Using Color Saturation and a Color Digital Camera:

     Amateurs wishing to explore the mineral composition of the moon without the expense of using broadband filters or special cameras can try color saturation imaging using a regular color CCD, DSLR or videocamera (or by using red, blue and green filters with a monochrome camera). For this technique the red, blue and green channels must be balanced so that each contributes equally to the final image.  This must be done before the image is color saturated.  A program like Photoshop CS2 is adequate to perform both functions (use the Auto Color command to balance the color channels and then increase the Color Saturation slider under the Hue & Saturation submenu until the desired level of color saturation is reached).
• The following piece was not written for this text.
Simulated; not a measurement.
{"formula": "Y4PdGa12", "space_group": "Im-3m", "property": "surface energy and work function", "of": {"face": "(1 1 0)", "terminations": ["half a plane of Ga, with 2 Ga at 0.29 Å and Y2Ga2 at 1.52 Å beneath it as cut", "half a plane of Ga, with Y2PdGa2 at 1.52 Å beneath it as cut"]}, "method": {"name": "r²SCAN on a slab", "program": "dft", "known_error": "In our r²SCAN tests, work functions were 0.2 eV too low on average and up to 0.7 (37 faces of 16 crystals), and five elements' mean surface energies within 21% of measurement; compounds' are untested."}, "notes": ["The surface stress is rough: in our test on one face of a metal, it went from 0.8 to 1.9 N/m with the mesh and the thickness.", "The cut leaves half of one plane on each side, and a face that ends in a whole plane can have very different values.", "The cut breaks 23.0 Y–Ga (3.03 to 3.06 Å), 13.4 Ga–Ga (2.76 to 3.03 Å) and 3.8 Pd–Ga (2.55 Å) bonds per nm², for the two new faces together.", "The slab's two sides differ, so its energy and stress are their means, and any pair of numbers is in the order of the terminations.", "The slab is bare and stoichiometric. A learned potential (PET-OMat) chose its cut and starting positions, from which r²SCAN relaxed it, with its middle held. A reconstruction may have been missed, and no other thickness was tried."], "values": {"mean_surface_energy_J_per_m2": 1.16, "work_function_eV": [4.19, 3.94], "mean_tensile_surface_stress_averaged_over_directions_N_per_m": 1.0, "outer_atoms_move_out_from_slab_middle_A": [{"Ga": 0.0}, {"Ga": -0.25}]}, "structure": {"cell": {"a": 8.581}, "sites": [["Y", "8c", 0.25, 0.25, 0.25], ["Pd", "2a", 0, 0, 0], ["Ga", "12d", 0.25, 0, 0.5], ["Ga", "12e", 0.2977, 0, 0]], "relaxed_in": "r²SCAN", "starting_structure": "a calculated one from the Materials Project", "slab": {"atoms": 68, "thickness_A": 12.1, "surface_cell": {"a": 8.58, "b": 12.13, "gamma": 90.0}}}, "ground_state": {"method": "r²SCAN", "program": "dft", "energy_above_hull_meV_per_atom": 0, "magnetic_order": "none"}, "notes_on_the_results": {"notes": ["Another cut of this face gives 1.11 J/m², as the mean of its two sides."]}, "run_times": {"this_property": ["The learned potential PET-OMat, first guess at the structure, which DFT may not use (17 atoms): 8 s on 4 vCPUs (Intel Xeon).", "The learned potential PET-OMat, screening and relaxations of candidate slabs, 4 runs: from 81 s (at most 155 atoms, 1 face) to 3.4 min (at most 112 atoms, 7 faces) on 16 vCPUs (AMD EPYC), summing to 7.9 min.", "r²SCAN relaxation in a fixed cell, 5 runs (cell with vacuum): from 49 s (34 atoms, 25 k-points, 5 steps) to 5.7 min (102 atoms, 15 k-points, 5 steps) on 16 vCPUs, summing to 13 min.", "r²SCAN single point, 10 runs: from 39 s (17 atoms, 704 k-points) to 7.1 min (102 atoms, 28 k-points, cell with vacuum) on 16 vCPUs (AMD EPYC), summing to 19 min.", "Together these used 11 vCPU-hours.", "These runs were for 5 cuts of its faces together."]}}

Working with Calibrated and Co-registered Clementine Data:

     It is also possible to create false color, single ratio images, and the more complex maturation and mafic composite ratio images and other types of false color images using existing calibrated and co-registered data from the Clementine probe available on the USGS PDSMPDS website at: http://pdsmaps.wr.usgs.gov/maps.htm .    To demonstate the effects of image calibration, false color and ratio images made from the calibrated Clementine dataset can be compared to results obtained from raw uncalibrated Clementine images available in CD-ROM format from the National Space Science Data Center http://nssdc.gsfc.nasa.gov/cgi-bin/shop/web_store.cgi  .   A more complete discussion of creating ratio and false color images from Clementine data is available in the third issue of the on-line journal Selenology Today  (Exploring False Color and Color Ratio Images Using Clementine UVVIS/IR data): http://digilander.libero.it/glrgroup/  .